Councillors seek rejection of Johnny Ronan affordable housing deal

Council’s head of planning says deal ‘disappoints everyone’

Dublin city councillors have voted for the rejection of a deal with developer Johnny Ronan at the Irish Glass Bottle site in Ringsend which would see the number of affordable homes promised reduced from 15 to just 4 per cent.

In 2020, a consortium involving Ronan Group Real Estate, Oaktree Capital Management and Lioncor Developments was chosen as the preferred bidder to develop up to 3,800 apartments on the former industrial lands on the Poolbeg Peninsula.

Under planning laws, 10 per cent of the new homes must be sold to Dublin City Council for social housing. In May 2017, however, in order to secure councillors’ approval for the redevelopment plans, then Minister for Environment Simon Coveney agreed State funding would be made available for an additional 15 per cent affordable homes.

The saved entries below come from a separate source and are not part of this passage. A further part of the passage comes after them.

First-principles data

Compound & Case & Method & Remark & Result \\
\hline
bare TiN(100) surface & bis(tert-butylimido)bis(dimethylamido)molybdenum adsorbed on a full inhibitor layer of acetic acid (bound by AcOH → C2H3O2* + ½ H2; 5.6 per nm²), less one molecule per cell,, 1.78 nm² supercell, gas pressure 10 Pa & transition-state theory on optB88-vdW//r²SCAN+rVV10 & not checked against measurements; with estimated vibrations & log10 of the equilibrium fractional coverage of the molecular (non-dissociated) precursor state at 250 °C, ignoring its reactions -3.3 \\
bare Ru(0001) & trichloro(cyclopentadienyl)hafnium adsorbed on a full inhibitor layer of acetylacetone (enol) (bound by Hacac → C5H7O2* + ½ H2; 2.5 per nm²), less one molecule per cell,, 1.57 nm² cell, gas at 10 Pa & transition-state theory on r²SCAN+rVV10 & not checked against measurements; with estimated vibrations & log10 of the equilibrium fractional coverage of the molecular (non-dissociated) precursor state at 250 °C, ignoring its reactions -2.1 \\
amorphous HfO2 with 6.7 OH/nm² & H2 adsorbed on a full inhibitor layer of (dimethylamino)trimethylsilane (bound by SiMe3(NMe2) + H* → SiC3H9* + C2H7N; 2.5 per nm²), 1.19 nm² supercell, gas pressure 10 Pa & transition-state theory on optB88-vdW//r²SCAN+rVV10 & r2SCAN+rVV10 missed its lab check on layers' densities and losses; one patch of a glass that a learned potential made & log10 of the equilibrium fractional coverage of the molecular (non-dissociated) precursor state at 250 °C, ignoring its reactions -7.4 \\
amorphous SiO2 with 4.1 Si-CH3 per nm² & tricarbonyl(trimethylenemethane)ruthenium adsorbed, 1.45 nm² cell, gas at 10 Pa & transition-state theory on HSE06-D3(BJ)//r²SCAN+rVV10 & not checked against measurements; one patch of a glass that a learned potential made; the slab may have a lower form & log10 of the equilibrium fractional coverage of the molecular (non-dissociated) precursor state at 250 °C, ignoring its reactions -7.7 \\
bare Mo(110) & bis(acetylacetonato)dioxomolybdenum adsorbed on a full inhibitor layer of aniline (bound by aniline → C6H6N* + ½ H2; 2.6 per nm²), less one molecule per cell,, 1.54 nm² cell, gas at 10 Pa & transition-state theory on optB88-vdW//r²SCAN+rVV10 & not checked against measurements; with estimated vibrations & log10 of the equilibrium fractional coverage of the molecular (non-dissociated) precursor state at 250 °C, ignoring its reactions 0.0 \\
bare W(110) & MoO2Cl2 adsorbed on a full inhibitor layer of butanal (bound by butanal → C4H7O* + ½ H2; 4.0 per nm²), less one molecule per cell,, 1.48 nm² cell, gas at 10 Pa & transition-state theory on r²SCAN+rVV10 & not checked against measurements; with estimated vibrations & log10 of the equilibrium fractional coverage of the molecular (non-dissociated) precursor state at 400 °C, ignoring its reactions 0.0 \\
amorphous Si3N4 with 4.3 NH2 and 4.3 NH per nm² & bis(cyclopentadienyl)ruthenium adsorbed on a full inhibitor layer of butanal (bound by butanal → C4H8O*; 0.9 per nm²), 1.16 nm² cell, gas at 10 Pa & transition-state theory on optB88-vdW//r²SCAN+rVV10 & not checked against measurements; one patch of a glass that a learned potential made; the slab has a lower form; with estimated vibrations & log10 of the equilibrium fractional coverage of the molecular (non-dissociated) precursor state at 250 °C, ignoring its reactions -3.0 \\
Cu(111) (clean surface) & HfCl4 adsorbed on a full inhibitor layer of pivalic acid (bound by tBuCOOH → C5H9O2* + ½ H2; 3.4 per nm²), 1.48 nm² supercell, gas pressure 10 Pa & transition-state theory on rev-vdW-DF2//r²SCAN+rVV10 & not checked against measurements; with estimated vibrations & log10 of the equilibrium fractional coverage of the molecular (non-dissociated) precursor state at 250 °C, ignoring its reactions -10.5 \\
amorphous Al2O3 with 7.2 OH/nm² & tetrakis(dimethylamido)hafnium adsorbed on a full inhibitor layer of bis(dimethylamino)dimethylsilane (bound by SiMe2(NMe2)2 + H* → SiC4H12N* + C2H7N; 1.8 per nm²), less one molecule per cell,, 1.11 nm² supercell, gas pressure 10 Pa & transition-state theory on ωB97M-V//r²SCAN+rVV10 & not checked against measurements; crowded by its periodic images; one patch of a glass that a learned potential made; the slab has a lower form; with estimated vibrations & log10 of the equilibrium fractional coverage of the molecular (non-dissociated) precursor state at 250 °C, ignoring its reactions -3.9 \\
Co(0001) (clean surface) & MoO2Cl2 adsorbed on a full inhibitor layer of aniline (bound by aniline → C6H6N* + ½ H2; 2.0 per nm²), less one molecule per cell,, 1.47 nm² supercell, gas pressure 10 Pa & transition-state theory on r²SCAN+rVV10 & not checked against measurements; with estimated vibrations & log10 of the equilibrium fractional coverage of the molecular (non-dissociated) precursor state at 400 °C, ignoring its reactions 0.0 \\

However, a deal negotiated between the council management, the Department of Housing and the consortium on the first phase of 570 apartments, while it would include 57 social apartments, would provide only 25 affordable homes, or just 4 per cent.


Councillors on Monday night supported a Sinn Féin motion calling on the council management to reject the deal.

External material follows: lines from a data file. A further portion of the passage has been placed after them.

Calculated properties

With r²SCAN+rVV10, we obtain for tetragonal CO2 (No. 136) an energy of formation of -1.40 eV/atom.
With TASK, we obtain for monoclinic MgCd3ZnS3Se2 (No. 8) (ordered, space group Cm, 37% unlike pairs) a computed band gap of 2.79 eV.
Calculations on tetragonal Li2TlICl2 (No. 121) with HSE06 yield a computed smallest direct gap of 4.080 eV and a hole mass (harmonic mean over directions) of 1.143 m_e.
Calculations on hexagonal GaTe (P63/mmc) with HSE06+D3(BJ) yield a computed band gap of 0.90 eV. Experimentally, GaTe (P63/mmc) has a smallest direct gap of 1.45 eV (film, optical transmission).
With HSE06, we obtain for HfTi3N2 (P4mm) a volume of 12.9 Å³/atom.
Calculations on rhombohedral NbP6O12 (No. 148) ((0001) plane strained biaxially by +2.4%) with r²SCAN+D3(BJ) yield a strain normal to the (0001) plane of -0.075 %.
Calculations on orthorhombic C5H7Br2N5 (No. 62) with SevenNet-0+D3(BJ) (machine-learned potential) (remark: without LO-TO splitting) yield a top optical phonon of 3209 cm-1.
Calculations on In4SnSe8 (R3m) with PET-OMAD-S (machine-learned potential) yield a shear modulus (Hill average) of 9.50 GPa, a Young's modulus (Hill average) of 26.54 GPa, an elastic constant C11 of 68.23 GPa, an elastic constant C12 of 32.86 GPa, an elastic constant C13 of 26.23 GPa and an elastic constant C33 of 77.26 GPa.
With PBEsol, we obtain for hexagonal HfNbCS (No. 186) a density of states within about 0.4 eV of the Fermi level of 0.351 states/eV per atom and an energy relative to the P-6m2 order of -0.343 meV/atom.
With PET-OMAD-S (machine-learned potential), we obtain for monoclinic Al4NP2As (No. 6) (in the Ga4NP2As lattice) a shear modulus (Hill average) of 48.60 GPa, a Young's modulus (Hill average) of 123.1 GPa, a Poisson's ratio (Hill average) of 0.267, a longitudinal speed of sound in a polycrystal of 7.184 km/s, a transverse speed of sound in a polycrystal of 4.052 km/s and an elastic Debye temperature of 510.6 K.
Calculations on hexagonal Xe (No. 194) with DD-r²SCANH yield a computed band gap of 10.01 eV. As measured, Xe (solid, Fm-3m) has a band gap of 9.28 eV (exciton absorption spectrum).
Calculations on trigonal CoAgCu2Al6 (No. 156) with LDA yield a density of states within about 0.2 eV of the Fermi level of 0.190 states/eV per atom.
With PBEsol, we obtain for tetragonal AgCo4 (No. 87) ((001) plane strained biaxially by -1.5%) a lattice constant a of 5.588 Å, a lattice constant c of 3.687 Å, a density of 9.914 g/cm³, a mean distance to the nearest neighbour of 2.397 Å, a shortest distance from Ag to its first shell of neighbours of 2.561 Å and a longest distance from Ag to its first shell of neighbours of 2.561 Å.
With MS-B86bl, we obtain for monoclinic ZrNbS4 (No. 10) a density of states within about 0.2 eV of the Fermi level of 0.403 states/eV per atom.
Calculations on B2 AuY (No. 221) with PBEsol yield a density of 10.63 g/cm³, a mean distance to the nearest neighbour of 3.072 Å, a lattice constant a of 3.547 Å and a mean distance from the Au site to its 8 nearest neighbours of 3.072 Å. In the lab, it shows a = 3.559 Å (diffraction).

“Dublin City Councillors see that this is a bad deal. It falls far short of the expectations of the elected members of the local community and far short of the agreed master plan, which stipulated that 15 per cent of the units would be for affordable housing for rent and purchase,” Sinn Fein councillor Daniel Céitinn said.

The council’s head of planning, Richard Shakespeare, said no one was happy with the deal but it was the best the council could achieve.

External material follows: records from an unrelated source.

Computed values

Compound	Symmetry	System	Theory	Highest spin magnetic moment among all atomic sites [Bohr magnetons]	experiment
monoclinic Fe1 K1 Se2	C2/c	+2% isotropic strain within the (001) plane	r²SCAN+rVV10	3.344	unstrained Fe1 K1 Se2 (C2/c): ordered moment = 3 μB (for Fe, give or take 0.2)
Ni2TlGaO5	Cmcm	-	PBE+U	1.800	-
DFT results

r²SCAN gives CsAlSe2 (C2/c) a conduction-band effective mass of 0.29 m₀.

optB88-vdW gives SrPbSe2 (R-3m) a conduction-band effective mass of 0.22 m₀.

r2SCAN+D3(BJ) gives ordered Mg2Si0.5Ge0.5O4 (P3m1) a conduction-band effective mass of 0.43 m₀.

SG4 predicts that Sn2Ge2RuP4 (P1) has a conduction-band effective mass of 0.17 m₀.

r²SCAN gives Na2YLiI5Br (P1) a conduction-band effective mass of 1.92 m₀.

HSE06+D3(BJ) gives Sb2Sc2Se3STe2 (Cm) a conduction-band effective mass of 0.51 m₀.

TASK gives ordered AlAs0.5Sb0.5 (Pmm2) a conduction-band effective mass of 0.30 m₀.

r²SCAN gives MgPbCdO2ICl (Cm) (remark: doubtful) a conduction-band effective mass of 0.68 m₀.

BEEF-vdW gives Cd6ZnTe7 (R3m) a conduction-band effective mass of 0.07 m₀.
r²SCAN+SOC gives BaZn$_3$P$_3$ (Pm-3n, no. 223) a density of states within about 0.4 eV of the Fermi level of 0.173 states/eV per atom.
PBEsol predicts that arsenic at the tin position (AsSn) in Ta$_3$Sn (P4/mmm, no. 123) (1 in every 8 substituted) has a density of states within about 0.4 eV of the Fermi level of 0.698 states/eV per atom.
r2SCAN predicts that a (11-20)-oriented surface of Pt$_3$CuAl$_6$ (P3m1, no. 156) (4.2-Å-thick slab) has a mean distance to the nearest neighbour of 2.509 Å, a distance between the film's outermost nuclei of 2.166 Å and a shortest distance between two atoms of 2.488 Å.
PBEsol predicts that copper at the aluminum position (CuAl) (next to 6 Al and 6 Co) in Co$_2$Al$_5$ (P6$_3$/mmc, no. 194) (1 in every 20 substituted) has a lattice constant a of 7.568 Å, a lattice constant c of 7.545 Å, a mean distance from the doped site to its 12 nearest neighbours of 2.527 Å and a change in volume per atom of -0.755 %.
r2SCAN gives a (010) film of Ca6Pt5Ag (about 7 Å thick ({110} on the underlying cubic axes)) (remark: doubtful) a work function of 2.99 eV.
r2SCAN predicts that a neutral aluminum-site vacancy (VAl) (site 2 of 3) in Ti$_3$CuAl$_2$ (P2/m, no. 10) (24-atom host supercell, chemical potentials taken from the elemental phases) has a formation energy of 2.92 eV.
r2SCAN gives a (11-20)-oriented surface of BaLaAl$_2$Ge$_2$ (P-3m1, no. 164) (4.3-Å-thick slab) a density of states within about 0.2 eV of the Fermi level of 0.725 states/eV per atom.
SG4 predicts that a neutral Mo-on-Ti antisite in TiMo7 (P4/mmm) (32-atom cell, Ti-rich) (remark: doubtful: it includes the strain energy of another functional's geometry) has a formation energy of 0.65 eV.
HISS predicts that manganese at the titanium position (MnTi) in titanium disulphide (TiS$_2$) (I4$_1$/amd, no. 141) (1 in every 8 substituted) has a calculated widest gap near the Fermi level of 0.290 eV, a calculated gap between filled and empty levels of 0.290 eV, a net spin moment of the cell of 3 μB and a largest spin moment on one atom of 3.382 μB. Experiment gives TiS2 (P-3m1) a band gap of 0.3 eV (give or take 0.1, an indirect gap, at an unstated temperature, by angle-resolved photoemission, on a nearly stoichiometric sample).
PBEsol predicts that LaPdPb (P31m, no. 157) has a density of states within about 0.4 eV of the Fermi level of 0.426 states/eV per atom.
PBEsol gives Mg$_3$HfTiMnN$_6$ (C2, no. 5) a bulk modulus of 206 GPa.
r2SCAN predicts that a (10-10)-oriented surface of MoPt$_5$ (P-62m, no. 189) (8.3-Å-thick slab) has a work function of 5.34 eV.
HSE06 predicts that Mg$_2$CdS$_2$Se (Cmc2$_1$, no. 36) has a formation energy of -1.26 eV/atom.
PET-OMat-S (machine-learned potential) gives a neutral carbon interstitial ($\mathrm{C_{i}}$) in ordered HfTa$_{0.5}$Nb$_{0.5}$C$_2$ (R-3m, no. 166) (32-atom host supercell, chemical potentials taken from the elemental phases) a formation energy of 4.84 eV.
PBEsol predicts that BiSb$_7$P$_6$Se$_2$ (Cm, no. 8) has a density of 6.196 g/cm³, a mean distance to the nearest neighbour of 2.674 Å, a lattice constant a of 14.12 Å, a lattice constant b of 7.647 Å, a lattice constant c of 8.651 Å and a β of the conventional cell of 126.3 °.
PBEsol gives the (100) surface of SrCeI4 (C2/c) (8.3 Å film) a mean distance to the nearest neighbour of 3.146 Å, a distance between the film's outermost nuclei of 9.412 Å and a shortest distance between two atoms of 3.096 Å.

“The city council, the Department and Lioncor have been in discussions for a year trying to come to some agreement that is acceptable to all or, to put it another way, disappoints everyone.”

He said the council did not have to achieve the 15 per cent affordable housing level in the first phase of the development but had to achieve that percentage over the fully completed development.

“I believe we are on legally solid ground in taking it in digestible chunks. This is best we can do.”

The site would take 10 years to develop and the council would, by the end of this period, have secured the full complement of affordable housing, he said.

In July 2019, Nama began a sales process on the site seeking cash bids in excess of €125 million for an 80 per cent stake.

In July of 2020, the Ronan consortium was named as preferred bidders, when it was reported to have offered €200 million for the 80 per cent controlling stake.

The site, and surrounding lands on the peninsula, have been designated as a Strategic Development Zone. Under this fast-track planning designation, projects approved by the council cannot be appealed to An Bord Pleanála.

Blocks of up to 16 storeys or 50m are permitted under the scheme but most will be within the four to seven storey commercial and up to nine storey residential range.

The Irish Glass Bottle Company site was bought in 2006 for €412 million by a consortium involving developer Bernard McNamara and State body the Dublin Docklands Development Authority. Nama bought the debt associated with the site from the now defunct Anglo Irish Bank after the property crash.